Using the message about a thread's interrupted state, answer these short questions:
(a) In JDK-8229516, from where to where was the interrupted state of a thread moved?
(b) What was deleted to fix the code in Parker::park?
(c) Between which two states does the RawMonitor code directly transition the JavaThread?

- Passage -
════════════════

RFR: 8233549: Thread interrupted state must only be accessed when not in a safepoint-safe state

Tue Nov 12 04:52:42 UTC 2019

webrev: http://cr.openjdk.java.net/~dholmes/8233549/webrev/
bug: https://bugs.openjdk.java.net/browse/JDK-8233549

In JDK-8229516 I moved the interrupted state of a thread from the 
osThread in the VM to the java.lang.Thread instance. In doing that I 
overlooked a critical aspect, which is that to access the field of a 
Java object the JavaThread must not be in a safepoint-safe state** - 
otherwise the oop, and anything referenced there from could be relocated 
by the GC whilst the JavaThread is accessing it. This manifested in a 
number of tests using JVM TI Agent threads and JVM TI RawMonitors 
because the JavaThread's were marked _thread_blocked and hence 
safepoint-safe, and we read a non-zero value for the interrupted field 
even though we had never been interrupted.

This problem existed in all the code that checks for interruption when 
"waiting":

- Parker::park (the code underpinning 
java.util.concurrent.LockSupport.park())

To fix this code I simply deleted a late check of the interrupted field. 
The check was not needed because if an interrupt has occurred then we 
will find the ParkEvent in a signalled state.

- ObjectMonitor::wait

Here the late check of the interrupted state is essential as we reset 
the ParkEvent after an earlier check of the interrupted state. But the 
fix was simply achieved by moving the check slightly earlier before we 
use ThreadBlockInVm to become _thread_blocked.

- RawMonitor::wait

This fix was much more involved. The RawMonitor code directly 
transitions the JavaThread from _thread_in_Native to _thread_blocked.

════════════════

- Data excerpts -
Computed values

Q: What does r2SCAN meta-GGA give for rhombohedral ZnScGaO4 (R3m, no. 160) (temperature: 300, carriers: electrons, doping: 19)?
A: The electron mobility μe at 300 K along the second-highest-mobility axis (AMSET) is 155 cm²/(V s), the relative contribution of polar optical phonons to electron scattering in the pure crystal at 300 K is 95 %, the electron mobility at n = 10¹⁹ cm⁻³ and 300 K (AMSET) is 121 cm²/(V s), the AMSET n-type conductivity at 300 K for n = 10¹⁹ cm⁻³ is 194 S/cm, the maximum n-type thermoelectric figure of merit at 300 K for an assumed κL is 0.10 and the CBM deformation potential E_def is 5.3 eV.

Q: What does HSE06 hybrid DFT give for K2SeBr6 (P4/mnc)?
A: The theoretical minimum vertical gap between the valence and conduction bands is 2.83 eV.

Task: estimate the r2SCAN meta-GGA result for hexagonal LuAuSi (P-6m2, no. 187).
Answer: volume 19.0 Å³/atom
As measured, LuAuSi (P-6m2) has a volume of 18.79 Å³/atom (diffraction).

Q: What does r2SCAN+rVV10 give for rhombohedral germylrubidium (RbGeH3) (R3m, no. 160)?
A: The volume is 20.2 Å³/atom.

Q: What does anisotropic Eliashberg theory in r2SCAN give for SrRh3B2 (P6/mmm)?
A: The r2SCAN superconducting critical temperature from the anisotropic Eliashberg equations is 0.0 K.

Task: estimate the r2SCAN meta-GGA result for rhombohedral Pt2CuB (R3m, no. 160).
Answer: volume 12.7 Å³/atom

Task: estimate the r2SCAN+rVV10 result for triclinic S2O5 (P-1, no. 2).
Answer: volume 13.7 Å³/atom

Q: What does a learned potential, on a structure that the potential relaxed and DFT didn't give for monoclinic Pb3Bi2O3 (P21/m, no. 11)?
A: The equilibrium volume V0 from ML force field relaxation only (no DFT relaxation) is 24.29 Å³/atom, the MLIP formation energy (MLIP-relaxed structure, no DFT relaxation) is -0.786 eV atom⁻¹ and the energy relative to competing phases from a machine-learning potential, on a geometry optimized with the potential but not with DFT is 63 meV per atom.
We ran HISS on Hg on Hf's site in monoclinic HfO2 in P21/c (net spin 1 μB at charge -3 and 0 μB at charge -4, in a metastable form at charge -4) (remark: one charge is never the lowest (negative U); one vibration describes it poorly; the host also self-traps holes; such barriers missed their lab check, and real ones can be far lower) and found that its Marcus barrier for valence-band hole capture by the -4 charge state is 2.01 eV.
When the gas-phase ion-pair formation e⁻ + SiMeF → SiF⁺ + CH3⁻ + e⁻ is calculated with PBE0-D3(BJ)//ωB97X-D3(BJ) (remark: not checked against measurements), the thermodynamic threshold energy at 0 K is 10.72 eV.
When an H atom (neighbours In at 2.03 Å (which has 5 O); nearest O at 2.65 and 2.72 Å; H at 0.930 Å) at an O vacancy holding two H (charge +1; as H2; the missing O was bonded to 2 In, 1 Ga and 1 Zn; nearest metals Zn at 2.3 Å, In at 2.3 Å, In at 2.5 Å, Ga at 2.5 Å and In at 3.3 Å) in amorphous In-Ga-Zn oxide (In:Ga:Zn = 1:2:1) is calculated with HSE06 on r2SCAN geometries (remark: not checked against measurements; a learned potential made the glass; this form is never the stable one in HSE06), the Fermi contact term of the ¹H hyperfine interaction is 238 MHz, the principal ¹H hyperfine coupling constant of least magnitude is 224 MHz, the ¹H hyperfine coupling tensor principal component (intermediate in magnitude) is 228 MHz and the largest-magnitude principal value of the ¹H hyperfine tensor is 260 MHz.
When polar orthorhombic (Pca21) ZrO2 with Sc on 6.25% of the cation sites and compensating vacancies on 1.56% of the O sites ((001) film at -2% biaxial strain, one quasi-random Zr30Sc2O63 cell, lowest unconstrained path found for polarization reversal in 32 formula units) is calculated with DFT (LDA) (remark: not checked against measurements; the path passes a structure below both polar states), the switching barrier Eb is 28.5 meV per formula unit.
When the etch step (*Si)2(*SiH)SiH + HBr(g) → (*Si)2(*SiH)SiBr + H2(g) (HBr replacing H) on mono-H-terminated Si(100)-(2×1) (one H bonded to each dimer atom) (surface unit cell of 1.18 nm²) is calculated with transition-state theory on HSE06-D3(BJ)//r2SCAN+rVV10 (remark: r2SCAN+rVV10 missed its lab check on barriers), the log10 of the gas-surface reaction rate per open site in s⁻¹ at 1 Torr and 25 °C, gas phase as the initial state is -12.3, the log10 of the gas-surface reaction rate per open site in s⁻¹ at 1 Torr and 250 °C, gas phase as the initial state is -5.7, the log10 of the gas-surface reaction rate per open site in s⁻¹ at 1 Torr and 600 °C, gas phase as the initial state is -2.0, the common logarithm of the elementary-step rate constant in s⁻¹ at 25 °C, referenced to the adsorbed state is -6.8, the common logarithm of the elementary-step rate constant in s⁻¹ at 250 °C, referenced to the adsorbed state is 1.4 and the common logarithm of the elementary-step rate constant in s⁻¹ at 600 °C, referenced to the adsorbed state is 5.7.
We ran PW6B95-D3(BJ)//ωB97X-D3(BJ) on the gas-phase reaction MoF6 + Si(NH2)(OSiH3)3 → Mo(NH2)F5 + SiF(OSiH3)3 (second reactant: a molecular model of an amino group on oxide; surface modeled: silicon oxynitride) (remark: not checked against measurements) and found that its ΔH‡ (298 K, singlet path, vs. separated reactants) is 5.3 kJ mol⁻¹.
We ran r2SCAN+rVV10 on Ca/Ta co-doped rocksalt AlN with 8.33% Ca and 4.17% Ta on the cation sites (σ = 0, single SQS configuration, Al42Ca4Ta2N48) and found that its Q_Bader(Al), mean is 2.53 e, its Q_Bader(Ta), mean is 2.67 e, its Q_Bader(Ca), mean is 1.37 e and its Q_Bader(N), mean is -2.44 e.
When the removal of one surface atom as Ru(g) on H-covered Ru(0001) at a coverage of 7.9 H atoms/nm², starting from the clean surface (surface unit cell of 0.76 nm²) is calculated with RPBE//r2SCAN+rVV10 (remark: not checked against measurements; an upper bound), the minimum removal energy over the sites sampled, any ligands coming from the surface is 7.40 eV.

════════════════

- Exercise result -
(a) From the osThread in the VM to the java.lang.Thread instance.
(b) A late check of the interrupted field.
(c) From _thread_in_Native to _thread_blocked.